We have the power to choose narratives in which we absolve ourselves of guilt and blame everything on conspiracies or others. On the other hand, we have the power to choose narratives in which we use even the worst circumstances to achieve spiritual growth. “I am grateful that fate has hit me so hard,” a young dying woman told Viktor Frankl during their confinement in a Nazi concentration camp. “In my former life I was spoiled and did not take spiritual accomplishments seriously,” she said. She pointed to a branch of a tree, which she could see from her bunk window and described what it said to her in her misery. “It said to me, ‘I am here—I am here—I am life, eternal life.’ ” This is a narrative of turning worldly defeat into spiritual victory. It’s a different narrative than others might choose in that circumstance.
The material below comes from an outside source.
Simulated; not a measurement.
{"formula": "Zr2RhSi", "space_group": "Amm2", "property": "optical response and colour of a metal", "method": {"name": "r²SCAN", "program": "dft", "known_error": "In our tests on 21 metals, its reflectance near 633 nm missed the measured one by 4 percentage points in the median, but by 19 to 28 in copper, TiN and AuAl₂, and in an earlier test by 38 in VN."}, "notes": ["The spectrum is that of independent particles, without local fields or spin–orbit coupling. The free electrons' damping isn't calculated, but taken as 0.1 eV. The transitions between bands are smeared by 0.1 eV, and their lifetimes, which would smooth peaks and dips, are left out.", "A reflectance is a flat surface's at normal incidence, and the colour is that of its mirror reflection in daylight. They and ε are means over polarisations. The film is free-standing and has that mean ε, and the sunlight is AM1.5G. The sphere is far smaller than the wavelength, and a value for a range is a mean over photon energy.", "The lowest plasmon is taken as the first energy at which ε₁ rises through zero with an ε₂ under 2, or under 5 if that zero is sharp. The strongest peak of energy loss can lie far higher. Over 8 eV ε₁ often grazes zero, so the plasmon can be many eV wide, and another zero could have counted. Its energy hasn't been tested against measurement."], "values": {"unscreened_plasma_energy_of_free_electrons_eV": 3.79, "least_unscreened_plasma_energy_over_polarisations_eV": 3.09, "polarisation_of_plasmon_and_onset": "along a", "lowest_plasmon_eV": 16.42, "interband_onset_eV": null, "reflectance_percent": {"450 nm": 49, "550 nm": 56, "633 nm": 58, "650 nm": 59}, "permittivity_at_633_nm": {"ε1": -2.5, "ε2": 25}, "interband_ε2": {"0.5 eV": 37, "0.75 eV": 37, "1 eV": 39, "1.25 eV": 38, "1.5 eV": 33, "2 eV": 24, "3 eV": 16, "5 eV": 9.4}, "plasmonic_quality_−ε1/ε2_at_633_nm": 0.1, "colour_CIELAB": {"L*": 80, "a*": -2, "b*": 6, "C*": 7}, "sunlight_absorbed_by_an_opaque_piece_percent": 42, "daylight_through_a_10_nm_film_percent": 21, "width_of_hyperbolic_range_eV": 0.0, "absorption_of_a_small_sphere_in_water_um2_per_um3": {"400 to 700 nm": 14, "700 to 1350 nm": 4.0}, "mean_interband_ε2_from_800_to_2500_nm": 37}, "structure": {"cell": {"a": 3.939, "b": 3.655, "c": 10.177}, "sites": [["Zr", "2a", 0, 0, 0], ["Zr", "2b", 0.5, 0, 0.2886], ["Rh", "2a", 0, 0, 0.7229], ["Si", "2b", 0.5, 0, 0.5633]], "relaxed_in": "r²SCAN", "starting_structure": "a calculated one from the Alexandria database"}, "ground_state": {"method": "r²SCAN", "program": "dft", "energy_above_hull_meV_per_atom": 82, "magnetic_order": "none"}, "notes_on_the_results": {"notes": ["The free electrons' plasma energy is 3.79 eV (4.2 along a, 4.0 along b and 3.1 along c). The plasmon is given for light polarised along a, where the crystal conducts best. That polarisation's ε₁ first rises through zero at 0.69 eV, but with an ε₂ of 41 that is too damped to count as a plasmon. The lowest zero that is sharp, or has little loss, is the plasmon at 16.42 eV.", "For light polarised along a, the ε₂ of the transitions between bands is already over 1 at 0.3 eV, the lowest energy that is looked at, so no onset is given. A clear window, in which it stays under 1 just above the plasmon, is looked for only where the plasmon lies under 5 eV.", "At 633 nm, by axis, ε is −3.6 + 29i along a, −6.1 + 27i along b and 2.2 + 18i along c. Depending on the polarisation, it reflects 62% along a, 63% along b and 50% along c, a contrast of 12 points by the unrounded values.", "The absorption of a small sphere of it in water has no strong, clear peak between 0.5 and 5 eV, but rises to 56 μm² per μm³ by 5 eV. The sphere's plasmon needs ε₁ near −3.5 and a small ε₂.", "From 2.64 eV to 3.14 eV, ε₁ is negative for one polarisation and positive for another, and that is the widest of several such stretches. But to count as hyperbolic it has to be larger in size than ε₂ in both, and no such range is 0.05 eV wide. Within that stretch it comes nearest at 2.71 eV, where ε is −1.6 + 16i along a, −0.74 + 15i along b and 1.4 + 13i along c."]}, "run_times": {"this_property": ["r²SCAN single point with independent-particle optics (4 atoms, 864 k-points, 432-point k-mesh for the optics, 62 bands, k·p interpolation between the k-points): 31 s on 4 vCPUs (AMD EPYC)."]}}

As Jonathan Haidt has put it, unconscious emotions have supremacy but not dictatorship. Reason cannot do the dance on its own, but it can nudge, with a steady and subtle influence. As some people joke, we may not possess free will, but we possess free won’t. We can’t generate moral reactions, but we can discourage some impulses and even overrule others. The intuitionist view starts with the optimistic belief that people have an innate drive to do good. It is balanced with the pessimistic belief that these moral sentiments are in conflict with one another and in competition with more selfish drives.

 

But the intuitionist view is completed by the sense that moral sentiments are subject to conscious review and improvement. The philosopher Jean Bethke Elshtain recalls that when she was a little girl in Sunday school she and her classmates sang a little hymn: “Jesus loves the little children/All the children of the world/Be they yellow, black or white/they are precious in his sight/Jesus loves the little children of the world.” The song is not the sort of sophisticated philosophy that Elshtain now practices at the University of Chicago, but it is a lesson in seeing humanity, planted early and with reverberating force.

Redemption

Erica’s family was not perfect. Her mother was haunted by demons. Her relatives were pains in the ass much of the time. But they had engraved upon her a sense that family was sacred, that country was sacred, that work was sacred. These ideas were crystallized by emotion.

But as Erica got older, she entered a different world. Some of her old ways of being went dormant—sometimes for good and sometimes for bad. Day by day, she became slightly different, often in superficial ways—how she dressed and talked—but also in profound ways.

If you had asked her about the old values, she would have told you that of course she still embraced them. But in fact, they had become less consecrated in her mind. A certain strategic and calculating mentality had weakened the sentiments that her relatives had tried in their messy way to instill in her.

By the time she found herself in that hotel room with Mr. Make-Believe, she had become a different person without realizing it. The decision to sleep with him was not the real moment of moral failing. That moment didn’t even feel like a decision. It was just the culmination of a long unconscious shift. She had never consciously rejected her old values. She would have fiercely denied it if you’d asked. But those old ways of being had gained less prominence in the unconscious jockeying for supremacy inside. Erica had become a shallower person, disconnected from the deepest potential of her own nature.

In the weeks after, when she thought about the episode, she became newly aware that it really was possible to become a stranger to yourself, that you always have to be on the lookout, and to find some vantage point from which you can try to observe yourself from the outside.

She told herself a story about herself. It was the story of drift and redemption—of a woman who’d slid off her path inadvertently and who needed anchors to connect her to what was true and admirable. She needed to change her life, to find a church, to find some community group and a cause, and above all, to improve her marriage, to tether herself to a set of moral commitments.